▶ **BRIEF 1**
Name each thing that the AWS Outposts passage says Outposts bring across on premises and the AWS cloud.
▶ **BRIEF 2**
According to the AWS Outposts passage, where does one log in to order an Outpost?

▶ **SOURCE DOCUMENT**
-=-=-
Most of AWS Services are provisioned using a Public cloud deployment model. However, AWS Outposts bring native AWS services, infrastructure, and operating models across on premises and the AWS cloud to deliver a truly consistent hybrid experience. AWS Outposts is designed for connected environments and can be used to support workloads that need to remain on-premises due to low latency or local data processing needs.

AWS Outposts come in two variants:

VMware Cloud on AWS Outposts allows you to use the same VMware control plane and APIs you use to run your infrastructure.
AWS native variant of AWS Outposts allows you to use the same exact APIs and control plane you use to run in the AWS cloud, but on premises.

AWS Outposts infrastructure is fully managed, maintained, and supported by AWS to deliver access to the latest AWS capabilities. Getting started is easy, you simply log into the AWS Management Console to order your Outpost, choosing from a wide catalog of Amazon EC2 instances and capacity and EBS storage options.
-=-=-
▶ **LISTED ENTRIES**
Calculated properties

| compound | symmetry | case | theory | remark | result |
|---|---|---|---|---|---|
| rutile GeO2 | - | averaged over crystallographic directions | PBEsol (partly with r²SCAN force constants) + Boltzmann transport (3- and 4-phonon and isotope scattering) | not checked against measurements | phonon thermal conductivity at 300 K with mean free paths limited to 20 nm by boundary scattering 13.9 W/(m·K); phonon thermal conductivity at 300 K with mean free paths limited to 100 nm by boundary scattering 25.2 W/(m·K); phonon thermal conductivity at 300 K with mean free paths limited to 1000 nm by boundary scattering 37.7 W/(m·K) |
| a-In-Ga-O (cation ratio In:Ga = 2:1) | - | In atom (bonded to 6 O; to 5 O without the defect; 2.37 Å from the defect) at interstitial H (charge -1; as a hydroxyl; nearest metals In at 2.4 Å, In at 2.5 Å, In at 2.6 Å, Ga at 2.8 Å and In at 3.1 Å) | r²SCAN | not checked against measurements; a learned potential made the glass; the structure isn't a minimum in HSE06; it may ionize in a larger cell; metals trap two of the electrons, and in HSE06 such forms are almost never as stable as charge +1; without the cell's charged background, about 0.2 eV higher per unit of positive charge; with the core hole its sign may differ | initial-state contribution to the In 1s binding energy shift from the average over In atoms in the defect-free film -0.54 eV; In 1s binding energy shift in the initial-state approximation, relative to the same atom without the defect -0.22 eV |
| amorphous InGaZnO_x (In/Ga/Zn molar ratio 1/1/4) | - | Zn atom (bonded to 5 O at 1.89 to 2.36 Å), sample 1, generated by quenching, no defect introduced | HSE06 on r²SCAN geometries | such values missed their lab check; a learned potential made the glass; the sign means little, as η is near 1 | zinc-67 quadrupolar coupling C_Q -31.4 MHz |
| GaF3(01-12) at its sixfold site | - | reaction Ga(CH3)2* + F* → Ga vacancy + GaF(CH3)2(g) at a top Ga atom (originally bonded to 6 F), 2.01 nm² cell | RPBE//r²SCAN+rVV10 | not checked against measurements; a state may be metastable | E_des(etch product) 1.26 eV |
| polar orthorhombic Hf0.5Zr0.5O2 whose cation sites are 6.25% Y and 3.12% Ti, with 1.56% of the O sites vacant to compensate | - | no applied stress, Zr15Hf14Y2TiO63 quasirandom supercell (one configuration), homogeneous reversal via polar-spacer layer interchange | r²SCAN+rVV10 | not checked against measurements | energy barrier to polarisation reversal, ΔE_b 33.2 meV per formula unit; energy of the switched state relative to the initial state, with the dopant sites unchanged 8.1 meV per formula unit; P_s along c (ΔP/2) 48.3 μC cm⁻² |
| gas-phase reaction HfCl2(OH)2 → HfCl(OH)2 + Cl | - | - | ωB97M-V//PBE0-D3(BJ) | not checked against measurements | bond strength as the dissociation enthalpy at T = 298 K 513.9 kJ mol⁻¹; Δ_rG (298 K, 1 bar) 475 kJ mol⁻¹; Δ_rG (500 K, 1 bar) 448 kJ mol⁻¹; Δ_rG (700 K, 1 bar) 422 kJ mol⁻¹ |
| SiMe3(OH) adsorbed on α-quartz SiO2(0001) with 9.7 geminal silanols per nm² | - | associative (non-dissociative) adsorption at 0.70 nm⁻² | HSE06-D3//r²SCAN+rVV10 | the same calculation in r2SCAN+rVV10 missed its lab check | ΔE_ads (negative means binding) -0.81 eV |
| diamond-cubic Ge | Fd-3m, cubic | substitutional selenium atom, zero net charge | PBEsol (partly with r²SCAN force constants) + T-matrix and Boltzmann transport | the same calculation in r2SCAN missed its lab check; rough, as its electronic state depends on the k-points; the host's gap nearly or wholly closes in this functional; the force constants are rough | defect concentration for a 10% reduction in lattice thermal conductivity at 300 K 1.5e+19 cm⁻³; defect concentration for a 50% reduction in lattice thermal conductivity at 300 K 2.3e+20 cm⁻³ |
| AlAs grown pseudomorphically on GaAs(001) | - | As atom (bonded to 4 Ga at 2.46 Å; 9.2 Å into the GaAs from the interface) in a stack | r²SCAN ΔSCF on HSE06 geometries | atoms' shifts narrowly missed their lab check; one small model of the interface | As 3d binding energy shift relative to the average inside the GaAs layer 0.00 eV |
| Pb2ZrTiO6 | R3m | Cr on Zr's site | r²SCAN with HSE06 band edges | a further charge may be stable; this method missed its lab check | maximum stable charge state, q_max 2 e; q_min (lowest stable charge state) -1 e |
| monoclinic HfO2 | - | boron interstitial, N↑ − N↓ equivalent to 0 μB at q = -1 and 1 μB at q = -2 | HISS | one charge is never the lowest (negative U); such barriers missed their lab check, and real ones can be far lower | E_b,n (classical, CC diagram, q = -1 before capture) 0.11 eV |
| clean Ru(0001) surface | - | reaction Ru(C6H6)(chd) → Ru(chd)* + C6H6* (Ru(C6H6)(chd) = (benzene)(1,3-cyclohexadiene)ruthenium) at a full inhibitor layer of acetic acid (bound by AcOH → C2H3O2* + ½ H2; 7.6 per nm²), simulation cell cross-section 1.57 nm² | rev-vdW-DF2//r²SCAN+rVV10 | not checked against measurements; a structure isn't fully relaxed; a surface atom is drawn up, over an unknown barrier; the top may be a constrained point on the way into the layer | TS energy relative to separated reactants 5.82 eV; inhibitor-induced shift in transition-state energy (inhibited minus uninhibited surface, each at its best site) 8.38 eV |
| clean amorphous InGaZnO4 | - | surface Zn atom (bonded to 3 O, and to N of the adsorbate; 1.6 Å below the adsorbate-free surface's top heavy atom; one of 2 alike) beside intact adsorbed N2H4, 0.86 nm⁻² coverage | r²SCAN ΔSCF on r²SCAN+rVV10 geometries | its lab check passed, but had no case like this; one small patch, and a learned potential made the glass; its calibration, in a metal, may not carry over | Zn 2p3/2 core-electron binding energy (CEBE) from the adsorbate-free substrate's vacuum level on a scale anchored to one measured line 1027.57 eV |
| monoclinic ZrO2 | P21/c | Rh on Zr's site, net spin 1 μB at charge 0 and 0 μB at charge -1 | DD-r²SCAN | the host also self-traps holes; such barriers missed their lab check, and real ones can be far lower | Marcus barrier for hole capture in charge state -1 0.52 eV |
| Ni2Si | Pnma | interstitial Si, Si-Si dumbbell on Si's site, oriented about ⟨201⟩ | r²SCAN + dilute-defect thermodynamics with r²SCAN vibrations | not checked against measurements | log10 c_eq (per lattice site) at 400 °C, stoichiometric composition -32.9; base-10 logarithm of the equilibrium number of defects per lattice site at 400 °C in off-stoichiometric material with 0.2 at.% excess nickel -35.9; base-10 logarithm of the equilibrium number of defects per lattice site at 400 °C in off-stoichiometric material with 0.2 at.% excess silicon -24.3 |
| slab model of the orthorhombic Pca21 Hf0.5Zr0.5O2 (110) surface (free-standing, 8 cation layers) | - | polarization along c, alternating Hf and Zr planes, 3 O per 37 Å² cell on each surface replaced by 2 F each | r²SCAN+rVV10 | not checked against measurements; it may have no barrier to the lower form; only metastable | interlayer relaxation between cation layers 1 and 2 relative to the bulk (numbered from the surface, averaged over both faces) 6.6 %; interlayer relaxation between cation layers 2 and 3 relative to the bulk (numbered from the surface, averaged over both faces) 2.8 %; interlayer relaxation between cation layers 3 and 4 relative to the bulk (numbered from the surface, averaged over both faces) 0.1 %; interlayer relaxation between cation layers 4 and 5 relative to the bulk (numbered from the surface, averaged over both faces) -0.4 % |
-=-=-
▶ **EXERCISE OUTPUT 1**
Native AWS services, infrastructure, and operating models.

▶ **EXERCISE OUTPUT 2**
The AWS Management Console.